Tuesday, June 9, 2026

Reframing a Distorted Comparison

A question is occasionally raised in certain modern circles, posed as a legitimate ideological dilemma: What is better—to be a secular Jew living in Eretz Yisrael, or a religious, Torah-observant Jew living in Chutz La’aretz?

Astonishingly, some contemporary educators and public figures refuse to give a clear-cut, definitive answer. They treat it as a nuanced debate, offering arguments for both sides (צדדים לכאן ולכאן), and they go so far as to publish and publicize this equivalence.

The sheer absurdity of this position is staggering.

Let us analyze the premise. The choice being presented is between a Jew who openly tramples upon 612 mitzvos—and whose fulfillment of the 613th (living in the Land) is highly tenuous, given the Torah’s explicit warning that the Land will vomit out those who defile it—and a Talmid Chacham, an oveid Hashem in Chutz La’aretz who meticulously guards 612 mitzvos (albeit not in the ideal way - הציבי לך ציונים]. 

To suggest that these two spiritual states are somehow comparable is harrowing.

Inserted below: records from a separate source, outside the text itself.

crystal  space group  case  functional  surface energy per unit area [J m⁻²]
Ti<sub>3</sub>Se<sub>4</sub>  P6<sub>3</sub>/m  (12-31) surface plane  r2SCAN meta-GGA  0.68
ScBeSi  P63/mmc  (11-24) surface  r²SCAN+rVV10  1.98
Dy<sub>2</sub>GeSe  C2/c  (001) surface plane  r2SCAN meta-GGA  0.77
MgCo6Si6  P6/mmm  (10-10) surface, no spin  r2SCAN meta-GGA  2.01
Computed values

| formula | space group | method | modulus of elasticity in shear [GPa] | Young's modulus E [GPa] | Poisson coefficient | volumetric mass density [g/cm3] | K [GPa] | A^U |
|---|---|---|---|---|---|---|---|---|
| BaAgScSe3 | P21/m | r2SCAN+rVV10 | 25.3 | 64.9 | 0.28 | 5.71 | 48.0 | 1.4 |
rev-vdW-DF2 run on loss of one H atom from adsorbed PH₂ to the surface, forming PH* and H*, on Si-terminated Mo₃Si(110) finished: dTS(P-H), breaking bond = 1.80 Å, modulus of the imaginary harmonic frequency of the transition structure on a rigid slab = 151 1/cm, Bader charge on the adsorbate in the transition state (net) = -0.78 e, zero-point energy correction to the forward activation energy = -0.08 eV
rev-vdW-DF2 run on the reaction PH* → H* + P* on Si-terminated IrSi(011) (axes b < a < c) finished: dTS(P-H), breaking bond = 2.00 Å, modulus of the imaginary harmonic frequency of the transition structure on a rigid slab = 287 1/cm, Bader charge on the adsorbate in the transition state (net) = -0.28 e, zero-point energy correction to the forward activation energy = -0.07 eV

## SbPbS2 in P63/mmc
DFT (r2SCAN) results
V/N: 27.4 Å³ per atom

## SrTiO3 in Imma, -0.8% biaxial strain in the (001) plane
DFT (LDA) results
V/N: 11.4 Å³ per atom
observed: unstrained SrTiO3 (Pm-3m): volume = 11.91 Å³/atom (diffraction)

## Co2Si in P-62m
MACE-MPA-0 (machine-learned potential) results
V/N: 11.1 Å³ per atom
observed: Co2Si (Pnma): volume = 10.89 Å³/atom (diffraction)

## thortveitite-type Mg₂As₂O₇
DFT (r2SCAN) results
V/N: 11.8 Å³ per atom
observed: volume = 11.77 Å³/atom (diffraction)

## Nb₂MoRu₉ in #123, -4.5% (110) biaxial strain
PET-OMat-S (machine-learned potential) results
V/N: 13.9 Å³ per atom

## A15 Mo₃Si in #223
PET-OMat-S (machine-learned potential) results
V/N: 14.7 Å³ per atom
observed: volume = 14.61 Å³/atom (diffraction)

## Zr₂PbO₃ in #187
DFT (PBEsol) results
V/N: 14.3 Å³ per atom

## Pb₂SnO₃ in #11, -3.6% [100] uniaxial strain
DFT (LDA) results
V/N: 18.1 Å³ per atom

## TaW₃Ag in #8, -2% [001] uniaxial strain
DFT (r2SCAN) results
V/N: 16.4 Å³ per atom

## LaYO₃ in #156, +2% [0001] uniaxial strain
DFT (PBEsol) results
V/N: 14.7 Å³ per atom

## BaNi₂AsSb in #107
DFT (PBE) results
V/N: 21.6 Å³ per atom

## AuCu5Sn6 in P-3m1, +1.5% uniaxial strain along [0001]
DFT (r2SCAN) results
V/N: 19.5 Å³ per atom

## In2GaP2As in P-3m1
DFT (LDA) results
V/N: 19.3 Å³ per atom

## Nb₂SeS in #187
DFT (PBE) results
V/N: 16.9 Å³ per atom

## Cs₂YAgCl₆ in #225, -1% (001) biaxial strain
PET-OMAD-S (machine-learned potential) results
V/N: 29.2 Å³ per atom

## kesterite-type Cu₂ZnGeTe₄, -1.6% (001) biaxial strain
DFT (r2SCAN) results
V/N: 26.8 Å³ per atom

Simulation summary

SCAN+rVV10 gives B4InN5 in Imm2, no. 44 a computed smallest direct gap of 2.608 eV.
HSE gives zinc metavanadate (ZnV2O6) in Amm2, no. 38 (biaxial ε_∥ = +2%, (001) plane) a computed smallest direct gap of 3.437 eV. When unstrained ZnV2O6 (C2/m) is measured, the smallest direct gap is 2.6 eV (powder, diffuse reflectance).
GGA-PBEsol gives magnesium boronitride (Mg3BN3) in P4/mmm, no. 123 (at a pressure of 4 GPa) (remark: doubtful: the gap is so narrow that the bands may be crossed or inverted) a computed smallest direct gap of 0.335 eV.
TM predicts that AlN in F-43m (-1% uniaxial strain along [110]) has a computed smallest direct gap of 4.242 eV. As measured, AlN (F-43m) has a smallest direct gap of 5.93 eV (film, spectroscopic ellipsometry).
r²SCANh gives Mg3O4Zn in Pmmm, no. 47 ((001) biaxial strain, ε_∥ = +2.4%, ε_⊥ = 0) a computed smallest direct gap of 4.891 eV.
HISS predicts that As7BGa5In in R3m, no. 160 (under uniaxial strain of -3% in the [0001] direction) has a computed smallest direct gap of 0.447 eV, an energy relative to the unstrained cell of 10.84 meV/atom and a uniaxial stress, positive in tension of -5.246 GPa.
RS-DDH predicts that Mg2S5Zn3 in Imm2, no. 44 has a computed smallest direct gap of 4.145 eV.
GW (G₀W₀@HSE06) predicts that half-Heusler GeNiZr (biaxial ε_∥ = +3%, (001) plane) has a computed smallest direct gap of 1.810 eV.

This is the profound confusion that arises when an entire hashkafa is compressed into a single mitzvah, at the expense of the rest of the Torah. We are commanded to keep all the mitzvos. The notion that it could somehow be preferable to be a mechalel Shabbos b’farhesya, a consumer of neveilos u’treifos, and completely detached from the foundations of taharah, rather than a righteous servant of Hashem abroad, is a dangerous - and all too common - distortion of Torah values.